Arthur Capper, campaign card for Kansas governor's race

Saturday, July 2, 2016

Inept Trompe l'Oeil Camouflage in WWI

Camp Sherman, Chillicothe OH, building camouflage (1919)

Distant view of same building (1919)
Surely, some of the least persuasive camouflage of World War I was illusionistic building camouflage, devised by Allied infantry camoufleurs. Sometimes it was designed by artists who were assumed to be experts because, as civilians, they had worked or studied as artists. Too often, apparently, they may not have been sufficiently skilled as painters, nor did they genuinely understand the conditions that contribute to effective camouflage. There is ample indication of that in wartime vintage photographs of the use of quaint pictorial scenes (inept trompe l'oeil realism) on the sides of buildings, which can't have fooled anyone.

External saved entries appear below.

Calculated properties

| formula | case | functional | remark | result |
|---|---|---|---|---|
| hydroxyl-covered (0001) face of alpha-Al2O3 bearing 15.3 bridged OH groups per square nanometre | I atom (bonded to Ti; accepting 2 H bonds from O; one of 4 alike) of intact adsorbed TiI4, surface coverage 0.73 nm⁻² | r2SCAN ΔSCF on r2SCAN+rVV10 geometries | not checked against measurements | core-level I 3d5/2 binding-energy shift (relative to I bonded to Ti in gaseous titanium tetraiodide) -3.33 eV; initial-state part of the I 3d5/2 shift (relative to I bonded to Ti in gaseous titanium tetraiodide) -2.41 eV; final-state (screening) part of the I 3d5/2 shift (relative to I bonded to Ti in gaseous titanium tetraiodide) -0.92 eV |
| Ir(111), with a quarter layer of O in fcc hollows (2×2) | I atom (bonded to 3 Ir of the surface; accepting an H bond from O) of reacted HI (split into I (on Ir) and H (on O)), coverage 0.98 per nm² | r2SCAN ΔSCF on r2SCAN+rVV10 geometries | not checked against measurements; other products may be lower | core-level I 3d5/2 binding-energy shift (relative to I bonded to H in gaseous HI, after adding the adsorbate-free surface's work function) -2.12 eV; initial-state part of the I 3d5/2 shift (relative to I bonded to H in gaseous HI, after adding the adsorbate-free surface's work function) 1.97 eV; final-state (screening) part of the I 3d5/2 shift (relative to I bonded to H in gaseous HI, after adding the adsorbate-free surface's work function) -4.09 eV |
| dimerized Si(100) (2×1) with a monolayer of H, one on each dimer atom | I atom (in H2ISi; bonded to Si) of the adsorbed product of the step Si-H* + SiH2I2 → Si-SiH2I* + HI, surface coverage 0.85 nm⁻² | PBEsol ΔSCF on r2SCAN+rVV10 geometries | not checked against measurements; the product may have lower forms | core-level I 3d5/2 binding-energy shift (relative to I bonded to Si in gaseous SiH2I2) -1.87 eV |
| Mo(110), with half a layer of O in threefold hollows (2×1) | I atom (bonded to Si) of intact adsorbed SiH2I2, coverage 0.89 per nm² | PBEsol ΔSCF on r2SCAN+rVV10 geometries | not checked against measurements; at best metastable, as a reacted form is lower | core-level I 3d5/2 binding-energy shift (relative to I bonded to Si in gaseous SiH2I2, after adding the adsorbate-free surface's work function) -1.06 eV |
| bare Cu(111) | I atom (bonded to C, and to 2 Cu of the surface) of intact adsorbed EtI, coverage 1.14 per nm² | RPBE ΔSCF on r2SCAN+rVV10 geometries | not checked against measurements | core-level I 3d5/2 binding-energy shift (relative to I bonded to C in gaseous EtI, after adding the adsorbate-free surface's work function) -1.29 eV |
| α-cristobalite SiO2(101) with 4.9 single silanols per nm² | I atom (in H2HfI2N; bonded to Hf; one of 2 alike) of the adsorbed product of the step O-HfI3* + NH3 → O-HfI2(NH2)* + HI (earlier: HfI4 binds at O-H and loses I as HI), coverage 0.61 per nm² | HSE06 ΔSCF on r2SCAN+rVV10 geometries | not checked against measurements; the product may have lower forms | core-level I 3d5/2 binding-energy shift (relative to I bonded to Hf in gaseous HfI4) -1.01 eV |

Show here (above and below) are various examples of that from government photographs from WWI.

As was featured in an earlier post, it was common to use perspective illusions in setting up phony pictorial scenes.

•••

Henry Berry [American artist, writer and WWI camoufleur], Make the Kaiser Dance. NY: Doubleday, 1978, p. 206—

None of us, including the captain, knew a goddamn thing about camouflage, but it got us out of all the drilling and what have you.

309th Engineers, Camp Taylor KY (1918)

European building camouflage (c1918)

Ambulances painted on building, Camp Taylor KY (1918)
Camouflaged Naval Air Station in FL (c1919)

Friday, July 1, 2016

Protective Coloration for White Horses

Protective coloration
Above (apologies for posting this drawing again, but it is so good it deserves to be repeated) World War I-era cartoon by George Morrow, published in Punch magazine, April 7, 1915, p. 280. The caption reads: REMARKABLE CASE OF PROTECTIVE COLORING. Owing, it is believed, to the fears of a German invasion, a zebra at the zoo assumes a neutral aspect.•

• Protectively colored in "stars and stripes" from a British point of view, presumably because the US was still neutral in the war.

•••

In earlier posts, we have talked about the practice during World War I (apparently not uncommon) of reducing the conspicuousness of white horses by painting them with darkened pigments. We've found yet another reference to that in the memoirs of the granddaughter of President U.S. Grant: Princess Cantacuzeine, Countess Spéransky, née Grant, Revolutionary Days: Recollections of Romanoffs and Bolsheviki 1914-1917. Small, Maynard and Company 1919, p. 23. In this passage, she recalls the resulting commotion when newly-painted horses (formerly white) were loaded onto railroad cars—

A most curious sight was the horses belonging to the regimental band. It was a tradition that though the other soldiers were all mounted on bay horses, the band should ride pure white steeds. With the news ideas of warfare, these animals became a danger to their unit, and they had been dyed for safety with olive-brown. This was their first appearance in their disguise; and their comrades of the four squadrons did not recognize them. There was a dreadful fuss, and such desire to avoid the poor, painted creatures that the latter felt insulted; and regarding themselves as victims of a ridiculous mistake, they lost no opportunity of protesting. Their humiliation turned them timid and fractious, and it took time and persuasion to get them into their cars. Everyone rushed to help; and officers as well as soldiers were amused at the result of this first essay at "camouflage," which came as a diversion to our strained feelings.